Team based hero shooters aren’t anything new. In 2007 the most recognisable and long lasting addition to the range Team Fortress 2 was top dog, and for close to 9 years there was nobody else to play with in the playground. However in the last year if you were to throw a rock in the playground you’d have no trouble hitting a hero shooter — but why would you do that? Who throws a rock in a playground? Get help, but before you do that welcome to LawBreakers.
Set in an alternate future, an event called “The Shattering” has made permanent changes to gravity on Earth. Recovering from the event, humanity has made huge leaps forward in technology, especially in the field of gravity manipulation.
In this alternate future a powerful organised criminal syndicate is terrorising a planet experiencing an age of peace, the Breakers. To fight this scourge on society a peacekeeping team was formed — and you guessed it, they’re called the Law.
Being a player versus player hero shooter though you’re not here for story, you are here for hectic gameplay. To get things out of the way early this is a multiplayer only game; there is no single player campaign and there is no option to take on bots either. With multiple modes to play you will always be playing in a 5v5 composition again real life humans… terrible, terrible humans.
Players have 9 different classes to choose from ranging from Assassin, Titan, Gunslinger and so on with each having its own strengths and weaknesses; however they may need a little more balancing. Each class has a specific hero for the side of the conflict you’ll land on, Law or Breaker. Regardless of your heroes allegiance they will both play identically with the only difference being their aesthetic.
————————
- Work instructions -
Using the text on the game LawBreakers, answer these three questions briefly.
1. What is the event called that permanently changed gravity on Earth?
2. How many players are on each side in every mode?
3. What is the only difference between the Law and Breaker heroes of the same class?
————————
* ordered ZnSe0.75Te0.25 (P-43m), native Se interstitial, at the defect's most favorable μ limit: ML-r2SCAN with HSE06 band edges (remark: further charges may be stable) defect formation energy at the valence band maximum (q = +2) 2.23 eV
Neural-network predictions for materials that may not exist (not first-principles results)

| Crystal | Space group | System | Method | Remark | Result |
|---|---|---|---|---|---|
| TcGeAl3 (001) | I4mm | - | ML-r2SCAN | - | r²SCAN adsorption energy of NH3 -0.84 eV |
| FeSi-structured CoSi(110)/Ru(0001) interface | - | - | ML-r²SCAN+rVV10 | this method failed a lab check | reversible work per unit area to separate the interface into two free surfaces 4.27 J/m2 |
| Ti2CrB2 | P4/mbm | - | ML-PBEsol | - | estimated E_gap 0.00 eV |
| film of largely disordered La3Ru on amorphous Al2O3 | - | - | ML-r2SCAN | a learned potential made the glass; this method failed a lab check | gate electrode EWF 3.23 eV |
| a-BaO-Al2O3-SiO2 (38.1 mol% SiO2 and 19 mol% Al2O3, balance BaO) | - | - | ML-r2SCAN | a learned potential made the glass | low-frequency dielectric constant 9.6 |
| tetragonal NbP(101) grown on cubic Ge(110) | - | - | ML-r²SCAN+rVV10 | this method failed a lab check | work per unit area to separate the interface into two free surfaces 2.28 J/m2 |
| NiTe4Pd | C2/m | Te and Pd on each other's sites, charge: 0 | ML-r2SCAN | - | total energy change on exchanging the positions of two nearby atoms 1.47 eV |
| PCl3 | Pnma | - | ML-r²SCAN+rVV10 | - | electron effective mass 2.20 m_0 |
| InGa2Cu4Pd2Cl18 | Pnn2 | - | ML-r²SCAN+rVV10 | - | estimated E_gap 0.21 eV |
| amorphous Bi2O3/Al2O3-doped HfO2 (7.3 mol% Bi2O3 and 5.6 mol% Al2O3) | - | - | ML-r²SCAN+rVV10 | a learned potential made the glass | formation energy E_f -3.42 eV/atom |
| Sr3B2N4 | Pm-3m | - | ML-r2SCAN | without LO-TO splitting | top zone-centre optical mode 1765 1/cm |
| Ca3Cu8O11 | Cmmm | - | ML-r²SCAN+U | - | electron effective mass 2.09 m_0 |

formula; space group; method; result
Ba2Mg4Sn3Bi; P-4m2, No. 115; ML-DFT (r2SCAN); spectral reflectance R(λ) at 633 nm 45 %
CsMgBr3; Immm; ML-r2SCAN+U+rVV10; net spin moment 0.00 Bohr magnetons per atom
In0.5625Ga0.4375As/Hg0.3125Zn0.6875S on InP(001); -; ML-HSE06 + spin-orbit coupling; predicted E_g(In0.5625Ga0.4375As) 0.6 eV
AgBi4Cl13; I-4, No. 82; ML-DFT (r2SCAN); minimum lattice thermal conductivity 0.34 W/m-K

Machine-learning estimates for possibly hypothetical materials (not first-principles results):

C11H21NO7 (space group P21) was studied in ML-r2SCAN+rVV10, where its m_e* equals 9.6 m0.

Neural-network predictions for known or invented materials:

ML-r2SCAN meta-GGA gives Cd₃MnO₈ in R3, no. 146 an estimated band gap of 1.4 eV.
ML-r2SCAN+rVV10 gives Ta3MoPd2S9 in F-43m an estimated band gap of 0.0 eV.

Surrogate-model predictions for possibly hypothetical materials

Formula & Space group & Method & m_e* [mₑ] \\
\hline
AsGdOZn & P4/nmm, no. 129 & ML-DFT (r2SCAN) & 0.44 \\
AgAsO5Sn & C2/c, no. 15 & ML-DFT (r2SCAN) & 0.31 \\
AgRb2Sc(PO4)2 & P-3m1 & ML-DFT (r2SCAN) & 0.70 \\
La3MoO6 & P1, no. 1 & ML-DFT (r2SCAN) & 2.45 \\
————————
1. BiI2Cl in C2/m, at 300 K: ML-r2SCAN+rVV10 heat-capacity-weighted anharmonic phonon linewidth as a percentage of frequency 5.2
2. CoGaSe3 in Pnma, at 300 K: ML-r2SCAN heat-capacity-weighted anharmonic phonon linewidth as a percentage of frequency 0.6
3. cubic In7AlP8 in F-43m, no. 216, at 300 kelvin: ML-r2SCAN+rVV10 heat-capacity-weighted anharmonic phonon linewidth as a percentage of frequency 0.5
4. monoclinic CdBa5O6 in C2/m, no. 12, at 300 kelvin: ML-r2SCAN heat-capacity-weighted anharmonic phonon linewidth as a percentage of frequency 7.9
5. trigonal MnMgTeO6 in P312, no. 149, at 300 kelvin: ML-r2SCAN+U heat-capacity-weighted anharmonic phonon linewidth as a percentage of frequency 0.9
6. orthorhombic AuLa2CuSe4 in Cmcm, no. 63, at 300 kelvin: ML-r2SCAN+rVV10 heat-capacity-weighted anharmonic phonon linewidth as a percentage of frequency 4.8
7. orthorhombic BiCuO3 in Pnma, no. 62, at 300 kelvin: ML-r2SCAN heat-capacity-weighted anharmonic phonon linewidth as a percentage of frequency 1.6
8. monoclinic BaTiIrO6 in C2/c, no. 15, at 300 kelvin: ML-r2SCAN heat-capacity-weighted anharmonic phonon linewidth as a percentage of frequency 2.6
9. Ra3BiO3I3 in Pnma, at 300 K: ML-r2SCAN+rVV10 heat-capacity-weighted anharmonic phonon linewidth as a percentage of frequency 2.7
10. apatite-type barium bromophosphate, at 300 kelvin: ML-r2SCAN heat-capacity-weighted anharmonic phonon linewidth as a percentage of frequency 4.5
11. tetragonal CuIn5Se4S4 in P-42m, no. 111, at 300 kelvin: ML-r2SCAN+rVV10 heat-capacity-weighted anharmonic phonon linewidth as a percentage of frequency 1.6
————————
- Expected output -
1. "The Shattering"
2. Five
3. Their aesthetic